Sunday, July 12, 2015

Dwight Yoakam

Classic country honky-tonk with a touch of punk rock.  As noted in my recent review of his new album, I wasn't listening to country music during Yoakam's early success, but latched on with his late 80's album Just Lookin' For a Hit.  My main reason for loving that album was the duet with Buck Owens on "Streets of Bakersfield," which was a frequent dance tune used at camp rodeo dances in my childhood.
That guitar solo at the start and tejano beat, its a thing of beauty.  "Hey you don't know me but you don't like me, say you care less how I feel."  Great tune.  That 1989 greatest hits album came along after only three albums (Guitars, Cadillacs, Etc., Hillbilly Deluxe, and Buenas Noches from a Lonely Room).  Pretty bold to fire out a hits album after only three albums in three years.  After that, he has two unremarkable albums until 1993's blockbuster This Time.  If you grew up in Texas, you remember seeing this album cover in your friend's car or dorm room at some point.  The big hit off of that album, which clocks in at third most-listened-to on Spotify, is "Fast as You," with 1.7 million listens.
That video is beautiful.  I bet country music videos from the early 90's would all be pretty amazingly bad.  I need to go on a binge watch.  Per YouTube, Yoakam's most popular cities are, no big surprise, Houston and Dallas.  Austin somehow clocks in at 30, behind such country music strongholds as Athens, Paris, Calgary, and Istanbul.  Actually, lots of Canadian cities in that top 30.  Wonder why?  Yoakam is from Tennessee and Ohio.  Weird.

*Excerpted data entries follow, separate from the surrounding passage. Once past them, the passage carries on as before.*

Simulation summary

| compound | space group | system | experiment | method | remark | result |
|---|---|---|---|---|---|---|
| NbSiC2 | P3m1 | -1% biaxial strain in the (0001) plane | - | PBE | - | energy difference ΔE with respect to the unstrained lattice 3.464 meV per atom; average in-plane stress (tensile positive) -4.009 GPa |
| Ag3Ni3Sn2 | #6 | - | - | PET-OMat-S (machine-learned potential) | - | mean atomic volume 16.2 Å³/atom |
| tetragonal perovskite barium titanate | - | (001) in-plane biaxial strain of +0.75% | unstrained BaTiO3 (P4mm): electronic permittivity 5.76 (approximate, square of visible refractive index 2.4), refractive index 2.4 (average); unstrained BaTiO3 (tetragonal, P4mm): size of the birefringence 0.072 (single crystal, at 546.1 nm) | LDA | - | average high-frequency dielectric constant 6.387; zero-frequency electronic refractive index (directional average) 2.527; linear birefringence (e-ray index minus o-ray index) -0.106 |
| ordered Hg0.5Zn0.5Se0.5Te0.5 | #160 | (10-10) in-plane biaxial strain of -1% | - | Stillinger-Weber (force field) | - | energy difference ΔE with respect to the unstrained lattice 1.514 meV per atom; average in-plane stress (tensile positive) -0.874 GPa |
| NbO8Ti2V | #71 | -2.4% biaxial strain in (010), no Poisson relaxation | - | PBEsol | - | net magnetization 0.16 Bohr magnetons per atom |
| cadmium metastannate | #155 | (11-20) in-plane biaxial strain of +1.5% | - | PBE | doubtful | harmonic average of the effective mass of holes over crystal directions 1.687 mₑ |
| beta-silicon tetrabromide | - | - | - | LDA | - | harmonic average of the effective mass of holes over crystal directions 2.410 mₑ |
| As3Ga2In4Sb3 | #8 | - | - | PBEsol | - | mean atomic volume 29.4 Å³/atom |
| C2CuMn7 | #123 | - | - | MACE-MPA-0 (machine-learned potential) | - | elastic tensor component C44 60.47 GPa |
| GeN4Si2 | #9 | +2% biaxial strain in (001), no Poisson relaxation | - | HSE06@PBE | - | calculated band gap Eg 4.31 eV |
| cesium auride | #221 | uniaxially strained by -2.25% along [111], zero transverse strain | - | LDA | without LO-TO splitting | highest Γ-point phonon frequency 77 cm^-1 |
| BiSbTe3 | #26 | +1.6% biaxial strain in (001), no Poisson relaxation | - | r²SCAN+rVV10 | - | calculated min. direct gap 0.604 eV |
| GaAlO3 | R-3 | R-3 order with 38% unlike pairs | - | LDA | doubtful: it includes the strain energy of another functional's geometry | formation energy from the elements -2.93 eV/atom |
| MgCd2ZnO4 | Pm | +1.6% biaxial strain in the (100) plane | - | HSE06@PBE | - | calculated band gap Eg 2.05 eV |
| Al5BGa2N8 | #156 | using the In2Al5BN8 cell parameters | - | PBE | - | mean nearest-neighbor separation 1.900 angstrom; avg. NN distance at the Ga site (4 neighbors) 1.999 angstrom |
| O8TaV3 | #38 | - | - | PBEsol | - | a 5.917 angstrom; lattice constant b 5.721 angstrom; c lattice constant 8.500 angstrom; volumetric mass density 5.330 g/cc; mean nearest-neighbor separation 1.819 angstrom; shortest V–neighbor distance in the first coordination shell 1.680 angstrom |
| FeMnNi3Pd3 | #38 | - | - | PET-OMat-S (machine-learned potential) | - | formation energy from the elements -0.11 eV/atom |
| cubic perovskite lead metastannate | #221 | - | PbSnO3 (Fd-3m): band gap 2.8 eV (powder, UV-vis diffuse reflectance) | GW (G₀W₀@LDA) | - | calculated band gap Eg 3.01 eV |
| ScTi3N4 | Pm-3m | - | - | PET-OMat-S (machine-learned potential) | - | mean atomic volume 10.0 Å³/atom |
| Hf2VTiN4 | Cmmm | on the lattice of Hf2ZrTiN4 | - | PBEsol | - | mean density of states in a window of roughly ±0.2 eV centred on EF 0.425 states/eV per atom; spin polarisation near the Fermi level -4.43 %; maximum site-projected spin moment 1.384 Bohr magnetons |
| MnVSi2 | P21 | - | - | PBEsol | - | net magnetization 0.18 Bohr magnetons per atom |
| CsCl-type RbI | Pm-3m | +2% biaxial strain in the (001) plane, other dimensions held | RbI (Fm-3m): highest zone-centre phonon 76 cm⁻¹ (film, far-infrared transmission) | PET-MAD-S 1.6+D3(BJ) (machine-learned potential) | without LO-TO splitting | highest Γ-point phonon frequency 62 cm^-1 |
| PtNiTe2 | R3m | +2.25% biaxial strain in the (0001) plane | - | LDA | - | mean density of states in a window of roughly ±0.2 eV centred on EF 0.546 states/eV per atom; avg. Fermi velocity vF 6.698 10⁵ m/s; energy difference ΔE with respect to the unstrained lattice 10.28 meV per atom; average in-plane stress (tensile positive) 3.594 GPa |
| Co5Ag6Al | P3m1 | - | - | PET-OMat-S (machine-learned potential) | - | bulk modulus B0 115 GPa |
| ZnS2 | Pa-3 | - | - | PET-MAD-S 1.6 (machine-learned potential) | - | bulk modulus B0 81 GPa |
| ordered Hf0.25Zr0.75O2 | #38 | - | - | SevenNet-l3i5 (machine-learned potential) | - | formation energy from the elements -3.35 eV/atom |
| ordered LiCl0.75Br0.25 | #166 | at 4 gigapascals | - | PBE | - | relative volume change -10.04 % |
| PrOBr | P4/nmm | - | a = 4.071, c = 7.487 Å | PBEsol | - | volumetric mass density 6.356 g/cc; mean nearest-neighbor separation 2.598 angstrom; a 3.932 angstrom; c lattice constant 8.003 angstrom; avg. NN distance at the Pr site (4 neighbors) 2.301 angstrom |
| bulk Janus 3R-MoSSe | - | (0001) in-plane biaxial strain of -1% | - | optB88-vdW | - | mean atomic volume 19.6 Å³/atom |
| ordered In0.5Al0.5As0.5Sb0.5 | #25 | - | - | MACE-MPA-0+D3(BJ) (machine-learned potential) | - | lowest Γ-point phonon frequency excluding acoustic modes (imaginary reported as negative) 54.04 cm^-1 |
| BiCoCuSn | #156 | using the AuCuSnBi cell parameters | - | rSCAN | - | net magnetization 0.35 Bohr magnetons per atom |
| LaGe2NbO6 | Amm2 | - | - | SevenNet-0+D3(BJ) (machine-learned potential) | - | lowest Γ-point phonon frequency excluding acoustic modes (imaginary reported as negative) 40.79 cm^-1 |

Compound; Symmetry; System; expt.; Functional; Remark; Result
BaCa4Te5; C2/m; electrons; -; r2SCAN + spin-orbit coupling; -; "Seebeck coefficient α for a doping density of 1e+18/cm³ at room temperature -485 μV/K; Seebeck coefficient α for a doping density of 1e+19/cm³ at room temperature -291 μV/K; Seebeck coefficient α for a doping density of 1e+20/cm³ at room temperature -120 μV/K; Seebeck coefficient α for a doping density of 1e+21/cm³ at room temperature -28 μV/K"
Sr5Ge3; No. 140; -; -; HSE06 + spin-orbit coupling; -; "Seebeck coefficient S of the undoped material at room temperature 37 μV/K; Seebeck coefficient S of the undoped material at 600 K 11 μV/K; Seebeck coefficient S of the undoped material at 900 K -17 μV/K"
ordered In0.5Ga0.5O; No. 166; -; -; HSE06 + spin-orbit coupling; -; "undoped electrical conductivity over relaxation time along the a axis at room temperature 4.7 ×10¹⁸ per Ω m s; undoped electrical conductivity over relaxation time along the a axis at 600 K 14 ×10¹⁸ per Ω m s; undoped electrical conductivity over relaxation time along the a axis at 900 K 25 ×10¹⁸ per Ω m s; c-axis electrical conductivity per relaxation time σ/τ of the undoped material at room temperature 0.25 ×10¹⁸ per Ω m s; c-axis electrical conductivity per relaxation time σ/τ of the undoped material at 600 K 0.83 ×10¹⁸ per Ω m s; c-axis electrical conductivity per relaxation time σ/τ of the undoped material at 900 K 1.5 ×10¹⁸ per Ω m s"
MgNiGe2O6; No. 15; -; -; r2SCAN+U; -; "highest lattice vibrational frequency 919 1/cm; highest LO phonon frequency at Γ 904 1/cm; DOS-weighted average phonon frequency ωav 401 1/cm; Debye temperature from the first moment of the phonon density of states 770 K; maximum phonon gap 163 1/cm; ZPVE 74.7 meV per atom"
BaSbO(BO3); No. 62; -; -; r2SCAN; without LO-TO splitting; highest-frequency Γ mode without LO–TO splitting 1298 1/cm
ordered MoSe0.5S1.5; No. 156; -; -; r2SCAN; -; "VBM shift per unit temperature at room temperature excluding lattice expansion 0.00 meV/K; shift of the valence band top due to zero-point vibrations in a fixed cell 3 meV; electron–phonon renormalisation of the valence band maximum at room temperature with fixed lattice parameters 3 meV"
Cs2Al2O(PO4)2; No. 2; n-type carriers; -; HSE06 + spin-orbit coupling; -; "Seebeck coefficient α for a doping density of 1e+18/cm³ at 600 K -482 μV/K; Seebeck coefficient α for a doping density of 1e+19/cm³ at 600 K -287 μV/K; Seebeck coefficient α for a doping density of 1e+20/cm³ at 600 K -116 μV/K"
α-AuSe; -; -; -; HSE06 + spin-orbit coupling; -; "intrinsic σ/τ along the most conductive axis at room temperature 59 ×10¹⁸ per Ω m s; intrinsic σ/τ along the most conductive axis at 600 K 60 ×10¹⁸ per Ω m s; intrinsic σ/τ along the most conductive axis at 900 K 64 ×10¹⁸ per Ω m s; undoped σ/τ along the second-best conducting axis at room temperature 52 ×10¹⁸ per Ω m s; undoped σ/τ along the second-best conducting axis at 600 K 54 ×10¹⁸ per Ω m s; undoped σ/τ along the second-best conducting axis at 900 K 58 ×10¹⁸ per Ω m s"
Er2SiO4S; Cmce; at 600 K; -; r2SCAN; -; "grain-interior phonon thermal conductivity parallel to a at 100 nm grain size 1.7 W m⁻¹ K⁻¹; κL along b in a single 100 nm grain 1.4 W m⁻¹ K⁻¹; lattice contribution to the thermal conductivity along c within one grain of size 100 nm 1.8 W m⁻¹ K⁻¹"
LuSF; No. 166; -; LuSF (hexagonal β, P63/mmc): density = 6.73 g/cm³ (X-ray density); r2SCAN; -; "energy above the hull (EAH) 22 meV per atom; E_coh per atom 5.95 eV/atom; calculated density 6.84 g/cm^3"
Ag2AlBS4; No. 82; -; -; r2SCAN; -; "highest electromechanical coupling k² in the thickness-shear mode 8.2 %; maximum e31,f of a clamped film 0.51 C m⁻²; maximum piezoelectric energy-harvesting figure of merit (FOM) 3.4 GPa"
ordered Mg0.75Hg0.25S; No. 31; -; -; r2SCAN; -; "conduction band edge slope dE_c/dT at room temperature with fixed lattice parameters -0.33 meV/K; fixed-lattice zero-point renormalisation of the conduction band edge -73 meV; conduction band edge shift at room temperature (fixed lattice) -140 meV"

Yoakam's most listened-to song is a kick ass tune, "Guitars, Cadillacs," with over 2.6 million listens on Spotify.
Wait, did that marquee just show that Yoakam shared a bill with the Violent Femmes?  That is amazing.  And yet another sweet video.  According to Wikipedia, his list of accolades is long, including:

  • "more than 30 singles on the Billboard Hot Country Songs charts"
  • "sold more than 25 million records"
  • "5 Billboard #1 Albums, 12 Gold Albums, and 9 Platinum Albums, including the Triple Platinum This Time."
  • "Honky Tonk Man" was the first country music video ever played on MTV.
  • 2012's Three Pears "was named on annual best of lists by NPR, Rolling Stone, American Songwriter, AOL's The Boot, Entertainment Weekly, The Village Voice, and Rhapsody, and has been included in more critic's "best of 2012" lists than any other artist in the country genre."
  • 3 Grammy Awards.
He is frequently credited with bringing country music to the rock and roll mainstream, as he left Nashville to move to L.A. and played shows at venues that would normally hold rock or punk shows. While I didn't go back and listen to all 25 albums offered by Spotify, I did jam several of the ones I didn't know.  The new album (Second Hand Heart) is good.  The greatest hits compilation released just before that (21st Century Hits" Best of 2000 - 2012) is not especially good.  I can dig 3 Pears.  My hope would be that the set is heavy on the classics, and a look at his most recent show has 6 songs from the new album out of 22 songs played, and the majority of those other tracks were his big hits.  Sounds awesome.

1 comment:

Joseph Cathey said...

Dwight has been so good for so wrong that it's kind of ridiculous. I'm really hoping he plays a one-off show at a smaller venue in town - i'm there.